We’ve all watched legal TC shows and seen the process server knock on the door and announce dramatically, “you’ve been served!” while thrusting a sheaf of paperwork at the defendant. I’m a family lawyer, so, like most attorneys, I know that I never want to sue or be sued. I know better than to “go to court.” (No one wins in court.)
But I HAVE been sued. Yes, I have. I had a gal come see me who’d been in her divorce case for over a year.  She finally fired her lawyer and retained me. After, I contacted the opposing counsel and asked, “Ron, I was reviewing Jane Doe’s file and I noticed that she didn’t have any correspondence in the file about any settlement offers. But her case is so simple, knowing you, I figured you’d have made an offer early on.

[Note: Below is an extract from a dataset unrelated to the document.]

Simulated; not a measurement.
{"formula": "Ti5Pd6Sn", "space_group": "Immm", "property": "orbital make-up of the electronic states", "method": {"name": "r²SCAN, with Löwdin's projections of the states", "program": "our DFT code", "known_error": "In our tests on 61 crystals, our DFT code and VASP agreed within 0.05 eV on a centre and 1 point on a share nine times in ten, but another choice of orbitals often changes a share by 10 to 60% of itself, and typically moves a centre by 0.1 eV, or by 0.3 for an early metal's d and 0.7 for a metal's p."}, "notes": ["Our DFT code projects the states on free atoms' orbitals, made orthogonal by Löwdin's method, and our own script averages over energy, so counts and shares are approximate.", "A shell's centre is the mean energy of the middle 80% of its filled states, over all its element's atoms, and its marks are the means around their 10% and 90% points. Its count includes its share of the bonds, so a formally empty shell has one too.", "Energies are from the Fermi level, and states are counted down to −12 eV, or −17 for Ti 3d, Sn 5s and Sn 5p. A shell may have gaps between its marks, so its centre is a mean and needn't be a level. Weight in a distant band can pull a mark far out, and the centre too.", "Densities of states are of both spins, and are converged to about 5%, except beside narrow peaks and in dips. Those at the Fermi level are averaged over about 0.1 eV, so beside a steep edge they take in its tail.", "The rest of the states lies in shells that aren't named, such as most elements' outer s, or in no orbital, as between the atoms. Most metals' empty p shells aren't projected on, so their neighbours' counts and shares take in part of that weight.", "These states are calculated without spin–orbit coupling, which would split Sn 5p.", "The remaining notes are on the crystal's structure and ground state.", "r²SCAN can give a metal moments that are too large, or that the real one lacks, and can choose the wrong order."], "caution": "The crystal's structure or ground state is in some doubt; see the notes after the results.", "structure": {"cell": {"a": 4.059, "b": 7.695, "c": 12.175}, "sites": [["Ti", "2a", 0, 0, 0], ["Ti", "4i", 0, 0, 0.3242], ["Ti", "4j", 0.5, 0, 0.1629], ["Pd", "4h", 0, 0.2533, 0.5], ["Pd", "8l", 0, 0.2496, 0.1694], ["Sn", "2d", 0.5, 0, 0.5]], "relaxed_in": "r²SCAN", "starting_structure": "a calculated one from the Alexandria database"}, "values": {"filled_shells": {"Ti 3d": {"electrons_per_atom": 2.8, "centre_eV": -1.91, "lower_mark_eV": -4.8, "upper_mark_eV": -0.3}, "Pd 4d": {"electrons_per_atom": 9.2, "centre_eV": -3.84, "lower_mark_eV": -5.1, "upper_mark_eV": -2.3}, "Sn 5s": {"electrons_per_atom": 1.4, "centre_eV": -8.15, "lower_mark_eV": -9.7, "upper_mark_eV": -2.0}, "Sn 5p": {"electrons_per_atom": 3.0, "centre_eV": -3.73, "lower_mark_eV": -6.1, "upper_mark_eV": -0.8}}, "states_at_the_fermi_level_per_eV_per_atom": 0.72, "mean_states_per_eV_per_atom_in_ranges_from_the_fermi_level": {"−1.5 to 0 eV": 0.71, "−0.3 to 0 eV": 0.65, "0 to 0.3 eV": 0.87, "0 to 1.5 eV": 1.01}, "shares_at_the_fermi_level_percent": {"Ti 3d": 64, "Pd 4d": 21, "Sn 5p": 3, "the rest": 11}, "states_at_the_fermi_level_per_eV_per_atom_of_its_element": {"Ti 3d": 1.11, "Pd 4d": 0.3, "Sn 5s": 0.034, "Sn 5p": 0.29}}, "ground_state": {"method": "r²SCAN", "program": "our DFT code", "energy_above_hull_meV_per_atom": 45, "magnetic_order": "ferromagnetic", "kind_of_order_is_decided_in_this_method": false}, "notes_on_the_results": {"notes": ["Within 1.5 eV of the Fermi level the density of states, per eV and atom and averaged over about 0.1 eV, is highest (1.14) at +1.00 eV. Within 1.5 eV of the Fermi level it is lowest (0.61) at the lower end of that range.", "The remaining notes are on the crystal's structure and ground state.", "The magnetic order is undecided, since the lowest states are too close to rank with confidence."]}, "run_times": {"this_property": ["Our DFT code, r²SCAN single point with density of states (12 atoms, 10×10×10 k-mesh, 18×18×18 k-mesh for the density of states, spin-polarised): 3.0 min on 16 vCPUs (AMD EPYC)."]}}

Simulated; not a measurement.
{"material": "amorphous Ge₄₂Te₅₈", "nominal_atomic_percent": {"Ge": 42.0, "Te": 58.0}, "how_its_cells_were_made": "A learned potential (a NEP) cooled 6 melts of about 100 atoms (starting temperature 1200 K) at 0.7 to 6.3 K/ps, under 0.3 GPa, and another, PET-MAD, annealed them. VASP, in r²SCAN+rVV10 without spin, then relaxed each glass's atoms and volume at 0 K. The melts were cooled under a load, which was chosen to bring six trial glasses near their measured densities. So fast a quench leaves more disorder than a real glass has, and the composition may really crystallise or unmix.", "cell": "Number 5 of 6. One cell's values scatter about the glass's.", "atoms_in_the_cell": {"Ge": 42, "Te": 58}, "structure": {"method": "A learned potential's quench, last relaxed in r²SCAN+rVV10 by our DFT code.", "cubic_cell_side_angstrom": 14.619, "positions_angstrom": {"Ge": [[6.38, 0.99, 5.26], [9.79, 7.77, 11.53], [13.21, 12.3, 2.39], [12.23, 9.97, 8.54], [1.63, 11.25, 8.91], [10.52, 4.27, 4.36], [4.87, 6.53, 7.36], [3.23, 2.96, 2.63], [8.6, 11.94, 3.75], [8.13, 11.86, 10.98], [10.35, 1.95, 12.89], [1.71, 10.25, 3.15], [12.01, 2.85, 7.68], [1.43, 9.35, 13.97], [11.6, 13.32, 12.77], [10.17, 4.87, 0.45], [10.66, 0.44, 1.48], [4.73, 5.04, 4.17], [13.91, 4.07, 6.59], [0.49, 7.55, 7.76], [7.75, 11.63, 6.02], [4.79, 9.74, 11.49], [5.96, 3.22, 8.44], [1.49, 11.46, 12.71], [11.4, 13.25, 5.79], [8.13, 5.83, 2.11], [2.6, 2.17, 10.04], [12.11, 12.17, 9.89], [2.69, 1.19, 13.58], [13.35, 4.37, 10.48], [6.03, 0.72, 1.35], [5.46, 9.35, 3.93], [2.41, 13.44, 1.51], [10.96, 10.43, 0.8], [7.36, 14.0, 8.72], [6.61, 5.63, 11.04], [13.64, 9.51, 0.25], [14.17, 4.91, 3.21], [11.68, 6.62, 7.78], [4.72, 9.04, 7.51], [0.33, 5.94, 13.91], [7.99, 8.51, 13.14]], "Te": [[8.37, 1.68, 7.63], [1.58, 5.44, 1.57], [8.64, 14.5, 3.57], [8.82, 2.38, 0.41], [10.93, 10.66, 3.53], [7.99, 3.41, 3.44], [14.33, 10.81, 10.85], [12.67, 7.14, 14.09], [1.34, 1.39, 1.21], [9.77, 12.83, 0.18], [0.09, 12.82, 14.46], [3.49, 3.67, 13.27], [5.71, 13.23, 6.55], [14.17, 10.55, 6.76], [13.16, 7.73, 9.75], [7.31, 3.08, 11.48], [10.7, 1.28, 5.95], [4.63, 14.13, 13.99], [2.87, 6.24, 5.69], [10.31, 8.78, 7.23], [1.23, 0.43, 11.57], [4.25, 0.46, 3.42], [6.4, 11.35, 2.48], [2.72, 0.47, 7.98], [12.07, 3.6, 2.03], [5.31, 1.34, 10.37], [9.62, 0.02, 11.23], [9.84, 6.78, 3.87], [0.55, 2.84, 4.66], [0.85, 12.68, 3.83], [2.51, 8.69, 9.21], [13.62, 13.26, 7.4], [5.52, 7.09, 2.48], [3.26, 10.16, 5.33], [6.09, 10.58, 9.25], [13.05, 1.76, 9.78], [10.47, 4.51, 12.3], [9.51, 12.35, 7.85], [12.72, 0.17, 3.28], [6.7, 5.15, 6.06], [9.05, 8.54, 0.88], [7.23, 9.02, 5.83], [5.26, 3.34, 0.79], [10.39, 10.44, 11.57], [0.16, 3.69, 12.66], [6.18, 6.64, 13.4], [10.16, 4.61, 8.41], [3.49, 12.1, 11.16], [13.01, 6.29, 5.48], [0.87, 4.88, 8.56], [14.16, 8.83, 2.78], [12.53, 1.01, 13.96], [8.07, 7.17, 9.53], [6.72, 10.87, 13.13], [4.16, 2.42, 6.59], [2.08, 7.29, 12.56], [4.34, 5.24, 9.68], [3.27, 10.18, 1.04]]}}, "density": {"method": "The volume that VASP's r²SCAN+rVV10 gave after the learned potential's quench.", "known_error": "It was about 4% under the measured density in 32 chalcogenide glasses and films.", "g_per_cm3": 5.55}, "thermal_conductivity": {"method": "Calculated by the harmonic theory of Allen and Feldman, in r²SCAN+rVV10 without spin, by our plane-wave PAW DFT code. That relaxed the cell's atoms again at its volume, to 0.003 eV/Å, and found its force constants by perturbation theory, at 300 eV and Γ. They were interpolated to 4×4×4 wavevectors. The long-ranged forces of the Born charges are left out in this cell, where the filled and empty levels at that k-point, which may be a defect's, lie within 0.5 eV, and the levels there are smeared by 0.05 eV. A mode's diffusivity sums its couplings to the others by the heat flux, and we gave that sum's delta function a Gaussian's standard deviation of 0.3 meV, which is four spacings of the lower half of the modes. The modes have Bose–Einstein statistics, and the structure is frozen at every temperature. Anharmonicity, the long free paths of sound waves, any electrons' heat and a film's interfaces are left out.", "known_error": "It usually reads low, and it failed its check on changes. For about 35 chalcogenide glasses and films at room temperature, it gave a median of about 0.75 of the measured value, and 0.6 to 1.15 for eight in ten. Most bulk selenides read about 0.7, as did Ge₂Sb₂Te₅, the best-measured film, while one laboratory's films and two Te-rich glasses mostly read high. It followed the changes among bulk Ge–Ga–Se glasses, but among like tellurides it did worse than assuming none. Other temperatures are unchecked, and many such glasses soften or crystallise below 600 K.", "at_300_k_w_per_m_k": 0.152, "along_x_y_and_z_at_300_k_w_per_m_k": [0.146, 0.152, 0.156], "by_temperature_w_per_m_k": {"100 K": 0.142, "150 K": 0.148, "200 K": 0.15, "250 K": 0.151, "300 K": 0.152, "400 K": 0.152, "500 K": 0.152, "600 K": 0.153}}, "notes_on_the_results": {"remarks": ["3 of the 6 melts showed Bragg peaks at first, and ended amorphous only when cooled again, faster."]}, "run_times": ["r²SCAN+rVV10 relaxation, perturbation theory and Allen–Feldman sums in our DFT code (100 atoms): 1,217 s on 16 vCPUs (AMD EPYC)."]}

Didn’t you?”
“Well, yes, of course, I did, Joryn. But I never heard back from her lawyer. So I dropped it.”
“Can you send me a copy of it, Ron?”
“Sure I can.” And he did.
I called my client into my office and sat her down. “Jane, have you ever seen this letter before?” She looked a little startled, but I could understand why. The letter was addressed to her former counsel and was over a year old. It was only a page long but she read it carefully. I waited. Then she read it again.
“No,” she replied, clearly confused.

I explained what had obviously happened; Ron had sent her lawyer an offer to settle and she had never sent it on to Jane. Which, by the way, was a violation of The Florida Bar rules, that require lawyers to communicate settlement offers to their clients.

Jane was appalled. I asked if she wanted to accept the offer, assuming that it was still available (which Ron had assured me that it was). “Oh, my, yes! I would have accepted it last year, had I known!”

I settled Jane’s case. But that’s not where this story ends. Soon thereafter, a process server showed up at my house at 7:00 pm and served me with a third party complaint! Apparently, Jane had sued her erstwhile attorney for legal malpractice (“she had negligently failed to send me the settlement letter”). The lawyer then sued me, alleging that it was my fault that Jane had never received the settlement offer from Ron.

Anybody can sue anyone for anything.

I had to notify my legal malpractice insurance carrier of the lawsuit. My rate jumped from $8,000/year to $18,000 per year. For the next five years. I filed an answer to the complaint, and never had to do another thing; both Jane and her former lawyer were well aware that I had had nothing to do with the lawyer’s failure to forward the settlement offer.

In fact, she had done it on purpose. She is one of those family lawyers who prefers that the litigation continue for as long as possible; that’s how she makes her money.